Document section:
************

I would have posted this to Facebook, but Brightcove is the world’s sorriest video platform and it wouldn’t let me.
– The Mend.
Review: John Magary’s indie triumph is like a much better, next-level version of every mumblecore movie. Ostensibly the story of two brothers (Josh Lucas and Stephen Plunkett) making their way in New York City and failing to relate to the women in their lives, The Mend is actually much, much better: We’re not filled in on anything close to the entire plot, and the film instead functions as a bizarre character study. There’s a first-act party scene featuring many fascinating characters that we’ll never see again, and a dynamite performance by Austin Pendleton as an old man who’s a family friend. And Lucas- if you know him mostly as a romantic comedy lead and failed leading man, his performance here is an eye-opener.
The film’s best idea, of many, is that without women around for a short period of time, the two men slowly regress into savagery. This description doesn’t come close to doing the film justice; I highly recommend checking it out (Now on VOD.)
Backstory: After hearing about The Mend for weeks from my critic friends, I heard there was a one day, three-showing Philadelphia premiere on a Saturday a few weeks back, at PhilaMOCA (a Philly art gallery/exhibit space based in a former mausoleum showroom.) In the city with nothing to do after a fantasy football draft, I was the one and only customer for the 10 p.m. show- just me and the projectionist- and there were lots of times I couldn’t tell if a certain sound was coming from the screen or from the street outside. I recommend everyone see The Mend under those exact conditions.
– Time Out of Mind
Yes, Richard Gere is playing the most incongruously handsome homeless person of all time. But this is still a powerful, very unique story of a homeless, possibly mentally ill man in New York City. What I really loved about this film was that it keeps things so unconventional- it’s much more character study than “social problem film,” and the film has wisely saved the political statements for the PR campaign. And the visual style is fantastic, full of nontraditional camera angles. It’s another triumph for writer/director Oren Moverman, who also wrote Love & Mercy earlier this year. There’s also room for a dynamite supporting performance from Ben Vereen. Now in theaters.

************

Work request: According to the film reviews, which actor gives a dynamite performance in The Mend as an old man who is a family friend?

************

r²SCAN predicts that V2Tc (space group P-3m1) has a bulk modulus of 246 GPa.

r²SCAN gives CoRh2Zn (space group Fm-3m, no. 225) a bulk modulus of 209 GPa.

r²SCAN+rVV10 gives Ti2Al2C (space group P-3m1, no. 164) a bulk modulus of 134 GPa.

r²SCAN predicts that Hf8HgZn2C6Bi (space group P2_1/m, no. 11) has a bulk modulus of 147 GPa.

DFT results

1. orthorhombic CHCl$_{3}$ (trichloromethane) (space group Pnma, #62): r2SCAN+rVV10 shifted to the HSE06 gap direct optical absorption onset E$_{onset}$ at 1 μm⁻¹ 6.50 eV, computed onset energy in excess of the band gap E$_{g}$ 0.28 eV, direct optical absorption onset E$_{onset}$ at 10 μm⁻¹ 6.89 eV, direct optical absorption coefficient α at λ = 589 nm 0.00 per μm, η$_{max}$ of an ideal 0.5 μm thick solar cell (direct transitions only) 0.0 %
2. tetragonal Co2CeGe2 (space group I4/mmm, #139): DFT (r2SCAN) maximum ρλ over the transport axes 16.0 ×10⁻¹⁶ Ω m², transport spin polarisation 75 %
3. trigonal bismuth magnesium indium chloride BiMgInCl$_{6}$ (space group P$\bar{3}$1c, #163): hybrid DFT (HSE06) computed band-gap energy 3.59 eV
4. orthorhombic nickel germanide Ni$_{5}$Ge (space group Cmme, #67): DFT (r2SCAN) principal EFG component V$_{zz}$ at the Ge site 1.13 ×10²¹ V/m², EFG asymmetry (Ge) 0.44, absolute value of the nuclear quadrupole coupling constant of germanium 5.38 MHz, frequency of the uppermost Ge NQR line 0.882 MHz
5. Bi12AlO20 (space group I23): DFT (r2SCAN) reflectivity (450 nm) 20 %, reflectivity (550 nm) 18 %, reflectivity (633 nm) 16 %, reflectivity (650 nm) 16 %
6. hexagonal Zr$_{3}$NiRhPtAl$_{3}$ (space group P$\bar{6}$, #174): DFT (r2SCAN) atomic volume 16.9 Å^3/atom
7. La5Ru3Zn2 (space group I213): DFT (r2SCAN) imaginary part of the interband dielectric function at 0.5 eV 60, imaginary part of the interband dielectric function at 0.75 eV 40, imaginary part of the interband dielectric function at 1 eV 34, imaginary part of the interband dielectric function at 1.25 eV 31, imaginary part of the interband dielectric function at 1.5 eV 34, imaginary part of the interband dielectric function at 2 eV 26
8. rhombohedral rubidium protactinium sulfide RbPaS$_{2}$ (space group R$\bar{3}$m, #166): hybrid DFT (HSE06) computed band-gap energy 0.00 eV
Q: What does AM05 give for CdSbP [R3m]?
A: The density of states within about 0.4 eV of the Fermi level is 0.360 states/eV per atom.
When alpha-bismuth monobromide (C2/m, monoclinic) is calculated with DFT-HSE06, the theoretical smallest direct band-gap energy E_g,dir is 1.07 eV. In the lab, it shows a band gap of 0.26 eV (4.2 K, scanning tunnelling spectroscopy away from step edges).
We ran DFT-HSE06 on NaBaP (P63/mmc, hexagonal) and found that its theoretical smallest direct band-gap energy E_g,dir is 1.51 eV.
When Mn7O4F6 (I-4m2, tetragonal) is calculated with r2SCAN+U, the theoretical smallest direct band-gap energy E_g,dir is 1.41 eV.
When PdZr2S4 (Pm, monoclinic) (no spin) is calculated with r2SCAN+rVV10, the theoretical smallest direct band-gap energy E_g,dir is 0.92 eV.
When Na2LiAsS4 (I-42m, tetragonal) is calculated with DFT-HSE06, the theoretical smallest direct band-gap energy E_g,dir is 3.00 eV and the ρ_calc is 2.33 g/cm3.
When wurtzite lithium bromide is calculated with DFT-HSE06, the theoretical smallest direct band-gap energy E_g,dir is 6.16 eV. In experiments on LiBr (Fm-3m), the band gap is 7.6 eV.
When RbCoO2 (Ima2, orthorhombic) is calculated with r2SCAN+rVV10, the theoretical smallest direct band-gap energy E_g,dir is 0.32 eV.
We ran DFT-HSE06 on CsBaTa2S6 (C2, monoclinic) and found that its theoretical smallest direct band-gap energy E_g,dir is 0.98 eV.
When Na2CdO2 (P212121) is calculated with DFT-r2SCAN, the theoretical smallest direct band-gap energy E_g,dir is 1.31 eV.
We ran DFT-HSE06 on LaThTe2Cl3 (Cmcm, orthorhombic) and found that its theoretical smallest direct band-gap energy E_g,dir is 0.09 eV.
When Cs2MoCl4 (P4/mmm, tetragonal) is calculated with HSEsol, the theoretical smallest direct band-gap energy E_g,dir is 3.14 eV, the ρ_calc is 3.30 g/cm3 and the energy relative to competing phases is 52 meV/atom.
When Dy2B4O9 (P-1) is calculated with DFT-HSE06 (remark: 4f levels left out), the theoretical smallest direct band-gap energy E_g,dir is 7.57 eV.
We ran DFT-HSE06 on PdTcBr6 (R3, rhombohedral) and found that its theoretical smallest direct band-gap energy E_g,dir is 1.77 eV.
When InAlP2 (Pna21, orthorhombic) is calculated with DFT-HSE06, the theoretical smallest direct band-gap energy E_g,dir is 2.53 eV. Experiment gives In0.5Al0.5P (zincblende random alloy, F-43m) a smallest direct gap of 2.6 eV (film, low-temperature optical absorption).
We ran DFT-HSE06 on Li2Al2SeSCl4 (P1, triclinic) and found that its theoretical smallest direct band-gap energy E_g,dir is 5.28 eV.
When gallium vanadate (I-4, tetragonal) is calculated with DFT-HSE06, the theoretical smallest direct band-gap energy E_g,dir is 5.28 eV.
When LiCuMgS2 (P-3m1) is calculated with r2SCANh, the theoretical smallest direct band-gap energy E_g,dir is 2.76 eV, the ρ_calc is 3.40 g/cm3 and the energy relative to competing phases is 27 meV/atom.
When sodium orthotantalate (C2/c, monoclinic) is calculated with DFT-HSE06, the theoretical smallest direct band-gap energy E_g,dir is 6.26 eV.
When KSn2IrS6 (P-31m, trigonal) is calculated with DFT-HSE06, the theoretical smallest direct band-gap energy E_g,dir is 2.85 eV.
We ran DFT-HSE06 on TmOBr (P4/nmm) (remark: 4f levels left out) and found that its theoretical smallest direct band-gap energy E_g,dir is 5.72 eV.
When Tl2Ti2BrCl5 (C2) is calculated with r2SCAN+U+rVV10, the theoretical smallest direct band-gap energy E_g,dir is 1.99 eV.
When KNiPdF5 (Amm2) is calculated with r2SCAN+U, the theoretical smallest direct band-gap energy E_g,dir is 1.59 eV.
When CsCr5Se8 (C2/m, monoclinic) is calculated with DFT-r2SCAN, the theoretical smallest direct band-gap energy E_g,dir is 0.87 eV.
We ran r2SCANh on Cu2(PO4)F (Fddd, orthorhombic) and found that its theoretical smallest direct band-gap energy E_g,dir is 2.72 eV and its ρ_calc is 4.50 g/cm3.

Computed values

TiSn₂SiO₈ in P3m1, no. 156 by PBE+U (remark: doubtful: the cell and its end members may not have kept one structure) → ΔE_mix vs. P3m1 TiSi₃O₈ and P3m1 TiSn₃O₈ 18.63 meV atom⁻¹
TiSnSi2O8 in P3m1 by rigid-ion Morse (force field) (remark: doubtful: the cell and its end members may not have kept one structure) → ΔE_mix vs. P3m1 TiSi₃O₈ and P3m1 TiSn₃O₈ 2.716 meV atom⁻¹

DFT results

compound  symmetry  case  theory  volume [Å³/atom]  measured
monoclinic Cr₇GeHfN₃₂Zn₂₃  Cm  -  DFT (r2SCAN)  11.4  -
monoclinic La₄N₄OY  C2/m  -  DFT (PBEsol)  17.0  -
monoclinic Ba₆S₂₀Sn₇  C2/c  -  r2SCAN+rVV10  27.4  volume = 27.28 Å³/atom (293 K, diffraction)
hexagonal Co₂SiTi  P6₃/mmc  -  DFT (r2SCAN)  12.4  -
monoclinic AgAlGe₂Se₄  P2₁/c  -  r2SCAN+rVV10  24.3  -
Fe3Al2B2  Cmmm  -  DFT (r2SCAN)  10.0  -
V3CP  Cmcm  -  DFT (r2SCAN)  11.2  -
cubic tin(IV) sulfate  Pa3̄  -  hybrid DFT (HSE06)  11.8  -
triclinic B₂Hf₂O₇  P1̄  -  DFT (r2SCAN)  9.1  -
monoclinic GeNbTe₄V  P2₁  -  r2SCAN+rVV10  25.8  -
triclinic HfO₂₄W₇  P1̄  -  r2SCAN+U  14.1  -
monoclinic lead pyrotantalate  C2  -  r2SCAN+rVV10  13.6  -
rhombohedral Mo₆Se₈Th  R3̄  -  DFT (r2SCAN)  20.8  -
monoclinic CsN₂₈Si₁₄Ti₂W₅  Pm  -  DFT (r2SCAN)  13.3  -
orthorhombic As₇Cu₄O₂₄Te  Pmm2  -  DFT (r2SCAN)  9.8  -
monoclinic Mo₂OS₃  Cm  -  DFT (r2SCAN)  17.9  -
monoclinic O₁₁Ta₂W₂  C2/m  -  r2SCAN+rVV10  13.8  -
tetragonal Cd₁₅Ge₈P₃₂PbSi₈  P4̄  -  r2SCANh  21.9  -
Li4Ca2Si2S3  R-3m  -  DFT (r2SCAN)  18.9  -
cubic Al₂Ga₃La₃O₁₂  Ia3̄d  -  DFT (r2SCAN)  12.3  -
cubic HfTe₈W₄  F4̄3m  -  r2SCAN+rVV10  26.2  -
orthorhombic silicon carbide  Ima2  -  hybrid DFT (HSE06)  10.4  SiC (R3m): volume = 10.33 Å³/atom (diffraction)
K23In(CN2)12  Cm  -  B3LYP  18.9  -
monoclinic Cd₇Hg₈O₁₆Pd  P2₁/m  no spin  hybrid DFT (HSE06)  16.4  -
rhombohedral Co₂Mn₃  R3̄m  -  OFR2  10.7  -
leiteite (zinc metaarsenite)  -  -  DFT (r2SCAN)  14.7  volume = 14.33 Å³/atom (diffraction)
rhombohedral dititanium carbide  R3̄m  -  DFT (r2SCAN)  13.2  -
LiBiMg7Sn3O16  P1  -  DFT (r2SCAN)  11.7  -
HfW2O8  P213  -  DFT (PBEsol)  17.5  -
Ca3Sc4O9  C2/m  -  DFT (r2SCAN)  12.1  -
Mo2Re2O13  Cmc21  -  r2SCAN+U+rVV10  12.8  -
Mg2FeTi3N6  Pmma  -  DFT (r2SCAN)  11.2  -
Calculated properties

At the r2SCAN+U level, Fe5Si3O12 (space group R-3c) shows a mean atomic volume of 10.1 A^3/atom. Experiment gives Fe5Si3O12 (Ia-3d) a volume of 10.06 Å³/atom (diffraction). According to r2SCAN+D4, H2Cl2O5 (space group P1) has a mean atomic volume of 13.7 A^3/atom. At the r2SCAN+rVV10 level, P (space group I4/mcm) shows a mean atomic volume of 16.6 A^3/atom. In the lab, P (Cmce) shows a volume of 19.03 Å³/atom (293 K, diffraction). According to DFT (PBE), La3Mn2As2F7 (space group Imm2) has a mean atomic volume of 18.4 A^3/atom. According to DFT (PBE), CsRuO4 (space group I4_1/a) has a mean atomic volume of 22.6 A^3/atom. At the r2SCAN+U level, Cs2KCo2O5 (space group Cm) shows a mean atomic volume of 23.2 A^3/atom. According to r2SCAN+U, Pb2NiTeO6 (space group R-3) has a mean atomic volume of 12.7 A^3/atom. According to DFT (r2SCAN), MgMoN2 (space group P6_3/mmc) has a mean atomic volume of 9.8 A^3/atom. As measured, MgMoN2 (P63/mmc) has a volume of 9.68 Å³/atom (298 K, diffraction).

We ran GW (G₀W₀@PBEsol) on Na2Li2InVO6 (No. 8) and found that its calculated band gap is 4.95 eV.
We ran r2SCAN+D3(BJ) on a sheet of LiOH (P4/nmm) (1 layer) and found that its ionization potential is 5.44 eV.
When Cd_Ga in InGaPAs (No. 160) (substituted fraction x = 1/7) is calculated with PW91, the calculated gap between filled and empty levels is 0.000 eV.
When neutral W_i in ordered WS1.25Se0.75 (No. 156) (36 atoms/cell) is calculated with vdW-DF-cx, the net spin moment of the cell is 0.000 μB and the largest spin moment on one atom is 0.000 μB.
When a sheet of 1T-SnSe2 (P-3m1) (3 layers) is calculated with PBE+D3(BJ), the cleavage energy is 0.38 J/m².
When delta-MoN (P63mc) is calculated with DFT (LDA), the density of states within about 0.4 eV of the Fermi level is 0.404 states/eV per atom.
When a neutral Sc vacancy (site 2 of 2) in Sc2In2AlN5 (Imm2) (30-atom cell) is calculated with DFT (PBEsol) (remark: doubtful), the net spin moment of the cell is 0.948 μB.
When the (100) ordered Ge0.5Sn0.5O2 surface (No. 65) (9.8 Å thick film) is calculated with HSE06@PBE, the electron affinity is 7.17 eV.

Simulation summary

formula & system & method & remark & result \\
\hline
intermediate in the aqueous oxidation of the Si-Si bond of SiH(OH)2-SiH3 (a cluster model of silicon) by peracetic acid & 3 further explicit waters, etchant at 1 mol/L, multistep oxidation; at this point: adduct & ωB97M-V/SMD//B3LYP-D4 & - & Si(central)–Si(leaving) Wiberg index 0.81; IAO charge on the central Si atom 1.28 e; IAO charge q(Si) of the leaving atom 0.29 e \\
zinc-blende GeSi & O interstitial complexed with a Ge vacancy, 0 charge state in the ordered alloy & r²SCAN & such values missed their lab check; one k-point can split like atoms by about 0.3 eV & initial-state chemical shift of the Ge 2p binding energy with respect to the defect-free host, averaged over 4 atoms located 3.6 Å from the center of the defect -0.15 eV; initial-state Ge 2p core-level binding energy shift relative to the pristine crystal, averaged over 2 atoms at 3.7 Å from the defect center (lower value of 2 inequivalent site types at that distance) 0.21 eV; Ge 2p BE(defective) − BE(pristine), initial state only, 2-atom mean for the higher-valued of 2 kinds of site at 3.7 Å from the defect centre 0.28 eV; initial-state Ge 2p BE shift vs. pristine bulk (one atom, 4.4 Å from defect center) -0.10 eV \\
amorphous In-Ga-O with In:Ga = 2:1 & O atom (bonded to 3 In at 2.05 to 2.12 Å), non-defective cell, melt-quench realization 2 & LAK on r2SCAN geometries & such values missed their lab check; a learned potential made the glass & ¹⁷O C_Q 4.74 MHz \\
electron-attachment-induced cleavage of vapor-phase GeH₂(OH) into neutral GeH(OH) and the atomic hydrogen anion & - & PBE0-D3(BJ)//ωB97X-D3(BJ) & not checked against measurements & thermodynamic threshold (T = 0 K) 1.23 eV \\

DFT results

- Sb2Te3 on PtO2: r2SCAN+rVV10 binding energy 17.42 meV/Å², spacing 3.008 Å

Computed values

Calculations on LiScPdGe (P4̄3m) with EV93 yield a density of states within about 0.4 eV of the Fermi level of 0.462 states/eV per atom.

Simulation summary

[LDA] GeMgO8Zn5 (Immm) (remark: doubtful: it includes the strain energy of another functional's geometry): mixing energy relative to Mg6GeO8 and Zn6GeO8 in the Fm-3m structure = -1.576 meV/atom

DFT results

tetragonal TiMn₂Co₄Sb₃ (P4₂/nmc, No. 137), point defect V_{Co}⁰ | r²SCAN | net magnetic moment of the vacancy supercell relative to the pristine supercell -0.21 μB
cubic Dy₄OsIn (F4̄3m, No. 216) | r²SCAN | volumetric mass density 10.13 g/cm3 | DOS at EF 0.75 per eV per atom
tetragonal MnU₄N₈ (I4/mmm, No. 139), point defect V_{N}⁰ | r²SCAN | net magnetic moment of the vacancy supercell relative to the pristine supercell 3.44 μB
Hf3Ta2C5 (R-3m) | r²SCAN | net magnetization 0.00 μB/atom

Task: estimate the B2GP-PLYP-D3(BJ)//ωB97X-D3(BJ) result for the dissociation of GeHI2 into GeHI and I in the gas phase (remark: not checked against measurements).
Answer: 0 K bond dissociation energy 1.48 eV

Task: estimate the ωB97M-V//ωB97X-D3(BJ) result for the dissociation of ZrClBr2 into ZrBr2 and Cl in the gas phase (remark: not checked against measurements).
Answer: 0 K bond dissociation energy 5.24 eV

Simulation summary

mono-F-terminated Si(100)-(2×1) (one F bonded to each dimer atom), etch step (*Ge)2SiF2 + HF(g) → (*Ge)SiF3 + *GeH (HF breaking the Si-Ge back bond; once the site has reacted with 1 F2; Ge in place of three of the site's Si neighbours), in-plane supercell area: 1.18 nm2 | HSE06-D3(BJ)//r2SCAN+rVV10 (remark: not checked against measurements) | adsorption energy before reaction (negative if bound) -0.25 eV | reaction energy (from the separated reactants to the product) -0.88 eV
α-cristobalite SiO2(101) with a single-silanol density of 4.9 nm⁻², reaction O-H* + NbCl5 → O-NbCl4* + HCl (first ligand exchange), computational cell spanning 1.63 nm^2 | HSE06-D3(BJ)//r2SCAN+rVV10 with a ωB97M-V cluster correction (remark: not checked against measurements) | adsorption energy before reaction (negative if bound) -1.18 eV | reaction energy (from the separated reactants to the separated products) -0.76 eV | reaction energy (from the separated reactants to the adsorbed products, before desorption) -1.10 eV | desorption energy of the gaseous product 0.33 eV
Calculated properties

DFT (r2SCAN) gives S substituting for Ni at the coincidence interface of NiAl(110) with bcc Ta(110) (most stable site, one solute atom per 0.70 nm², matched at 2:3 surface cells, rotated by 0°, Ta strained by 0.1% and 0.1%) (remark: an idealized interface, with no sites tried inside the Ta) a distance between the sulfur solute and its closest nickel neighbor of 2.16 Å, a distance between the sulfur solute and its closest tantalum neighbor of 2.37 Å, a distance between the sulfur solute and its closest aluminum neighbor of 2.40 Å, a Bader partial charge of the S impurity atom of -1.73 e and a Voronoi volume V_V of solute S of 13.9 Å3.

First-principles data

crystal, system, method, remark, relative electronic energy of the singlet (triplet = 0) [eV]
gaseous Bi(NH2), name: amidobismuth, B2GP-PLYP-D3(BJ)//ωB97X-D3(BJ), "the singlet is spin-contaminated, so the true gap is probably about twice this", 0.25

DFT (LDA) run on NbSeTe (P-6m2), P-6m2 order with 30% unlike pairs (remark: doubtful: it includes the strain energy of another functional's geometry) finished: energy relative to the P-6m2 order with 35% unlike pairs = 1.695 meV/atom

************

Response: Austin Pendleton